NRB introduces base rate system for commercial banks
RUPAK D SHARMA
KATHMANDU, Nov 13: Nepal Rastra Bank (NRB) has launched the long-awaited provision on base rate in the banking system to make credit pricing more transparent.
The system launched on Monday will make it mandatory for all category ´A´ financial institutions, or commercial banks, to fix lending rates based on base rate. First such rate should be published by all banks within mid-January, a directive issued by the central bank says.
Base rate basically sets the floor for credit rates and gives borrowers a basic idea on how cheap they can get credit for. They can then tally this rate with the lending rates offered by other banks and choose the institution that is offering the best rate. Because of this reason banking institutions in many countries are not allowed to extend loans at below this rate.

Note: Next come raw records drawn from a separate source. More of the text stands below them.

Predictions of a model fitted to DFT for known or invented materials (not calculations)

P-62m Yb3Si5(10-11)/F-43m GaAs(110) stack; ML-r2SCAN+rVV10 (remark: this method failed a lab check); interfacial work of separation: 1.4 J m-2
Fm-3m YN(100)/Fm-3m PbSe(100) stack; ML-r2SCAN+rVV10 (remark: this method failed a lab check); interfacial work of separation: 0.8 J m-2
Pm-3m BaMoO3(100)/R-3m AgInO2(01-12) stack; ML-r2SCAN+rVV10 (remark: this method failed a lab check); interfacial work of separation: 1.7 J m-2
P6_3/mmc BN(0001)/Pa-3 RuTe2(111) stack; ML-r2SCAN+rVV10 (remark: this method failed a lab check); interfacial work of separation: 0.3 J m-2
F-43m AlP(110) on P-3m1 Tl2PtC2(10-10); ML-r2SCAN+rVV10 (remark: this method failed a lab check); interfacial work of separation: 0.6 J m-2
P2_1/c La2SiO5(010)/Pm-3n Nb3Au(111) stack; ML-r2SCAN+rVV10 (remark: this method failed a lab check); interfacial work of separation: 1.9 J m-2
Pm-3m FeRh(100) on P4/nmm SnO(001); ML-r2SCAN+rVV10 (remark: this method failed a lab check); interfacial work of separation: 1.9 J m-2
P-3m1 MgI2(0001)/P4/nmm LaOF(100) stack, coincidence cell 2; ML-r2SCAN+rVV10 (remark: this method failed a lab check); interfacial work of separation: 0.2 J m-2
Fm-3m CaF2(110)/Fm-3m CaF2(111) stack; ML-r2SCAN+rVV10 (remark: this method failed a lab check); interfacial work of separation: 0.8 J m-2
Fm-3m TiC(100)/I4/mmm Ba2ZnN2(110) stack; ML-r2SCAN+rVV10 (remark: this method failed a lab check); interfacial work of separation: 1.2 J m-2
Fm-3m NaF(100)/P6_3mc CdSe(0001)A stack; ML-r2SCAN+rVV10 (remark: this method failed a lab check); interfacial work of separation: 0.3 J m-2
Pnma CaSnO3(001)/I-42d CuAlS2(101) stack; ML-r2SCAN+rVV10 (remark: this method failed a lab check); interfacial work of separation: 1.5 J m-2
Fd-3m TiW(100) [bcc (100)]/P4_2/nmc ZrO2(101) stack; ML-r2SCAN+rVV10 (remark: this method failed a lab check); interfacial work of separation: 2.2 J m-2
Fd-3m Bi2Ir2O7(110) on 6H SiC(10-10); ML-r2SCAN+rVV10 (remark: this method failed a lab check); interfacial work of separation: 3.3 J m-2
P6_3/mmc MoS2(0001)/F-43m InAs(110) stack; ML-r2SCAN+rVV10 (remark: this method failed a lab check); interfacial work of separation: 0.2 J m-2
P-3m1 MgBr2(0001)/Fd-3m LaPt2(111) stack; ML-r2SCAN+rVV10 (remark: this method failed a lab check); interfacial work of separation: 0.5 J m-2
Fm-3m Rb2Se(110) on Pm-3m RbAu(110); ML-r2SCAN+rVV10 (remark: this method failed a lab check); interfacial work of separation: 0.5 J m-2
Cmcm BaPdS2(010)/Fd-3m Si(111) stack; ML-r2SCAN+rVV10 (remark: this method failed a lab check); interfacial work of separation: 1.3 J m-2
Fm-3m La(111)/P-4m2 AlInP2(100) [zincblende (110)] stack; ML-r2SCAN+rVV10 (remark: this method failed a lab check); interfacial work of separation: 2.3 J m-2
Im-3m Mo(110) on F-43m CdS(111)A; ML-r2SCAN+rVV10 (remark: this method failed a lab check); interfacial work of separation: 2.3 J m-2
Pnma SrY2O4(001)/R3m MoS2(0001) stack; ML-r2SCAN+rVV10 (remark: this method failed a lab check); interfacial work of separation: 0.4 J m-2
Pa-3 RuTe2(100)/F-43m CdS(111)A stack; ML-r2SCAN+rVV10 (remark: this method failed a lab check); interfacial work of separation: 0.8 J m-2
Pmc2_1 InGaN2(100) [wurtzite (11-20)]/Pnma MoO3(100) stack; ML-r2SCAN+rVV10 (remark: this method failed a lab check); interfacial work of separation: 0.6 J m-2
I-42d ZnSiAs2(101)/Pbcn BiVO4(010) stack; ML-r2SCAN+rVV10 (remark: this method failed a lab check); interfacial work of separation: 0.5 J m-2
R3m BaTiO3(11-20) on Fm-3m Mg2Si(111); ML-r2SCAN+rVV10 (remark: this method failed a lab check); interfacial work of separation: 1.0 J m-2
Cmcm CrB(021) on R-3c Ga2O3(0001); ML-r2SCAN+rVV10 (remark: this method failed a lab check); interfacial work of separation: 2.2 J m-2
C2/m TaAs2(20-1) on F-43m InP(110); ML-r2SCAN+rVV10 (remark: this method failed a lab check); interfacial work of separation: 1.1 J m-2
4H SiC(11-20) on I-43d Sc4C3(110); ML-r2SCAN+rVV10 (remark: this method failed a lab check); interfacial work of separation: 3.0 J m-2
P6_3/mmc PtSn(10-11)/P-4m2 InGaP2(112) [zincblende (110)] stack; ML-r2SCAN+rVV10 (remark: this method failed a lab check); interfacial work of separation: 1.7 J m-2
Im-3m Nb(110) on P-43m Cu3NbSe4(100); ML-r2SCAN+rVV10 (remark: this method failed a lab check); interfacial work of separation: 2.1 J m-2
P-3m1 CaO2H2(0001)/Pm-3m SrZrO3(100) stack; ML-r2SCAN+rVV10 (remark: this method failed a lab check); interfacial work of separation: 1.1 J m-2
Im-3m W(110)/Fd-3m LaSr2(111) stack; ML-r2SCAN+rVV10 (remark: this method failed a lab check); interfacial work of separation: 2.5 J m-2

Although many here had deemed the banking sector regulator to adopt similar practice, the central bank fell short of making it binding for commercial banks to extend credit at above this rate.
In a guideline on computing base rate made public on Monday, the central bank has only said: “Since the base rate does not factor in the cost of risk associated with loans, extension of credit at below this rate would raise the question on sustainability of the institution and negatively impact the financial sector.”
Nepal Rastra Bank Spokesperson Bhaskar Mani Gyawali said banks were not directed to extend credit at above the base rate as the country´s interest rate regime has already been liberalized.
“We have explained them the principle on base rate and computed formulas based on which base rate should be calculated. We have also warned them about consequences of going below the base rate while fixing lending rates. We believe banks will act responsibly,” Gyawali said. “But in case they act irresponsible and indulge in activities that put question mark on their sustainability, we will take necessary actions.”
The central bank has asked all banks to compute base rate based on cost of fund, or average deposit rate, cost of maintaining capital reserve ratio, cost of maintaining statutory liquidity ratio, administrative cost and return on assets.
Although NRB has generated different formulas to calculate administrative cost and cost of maintaining capital reserve ratio and statutory liquidity ratio, it has fixed return on assets for all banks at 0.75 percent.
“Every institution should calculate base rates based on these factors and each of them should use latest statistics available to compute the rate,” the guideline says.
Once such rate is fixed, a banking institution will be free to review it any time it wants. But banks that do not frequently revise such rates will have to do so at least once a month and publish it on their website.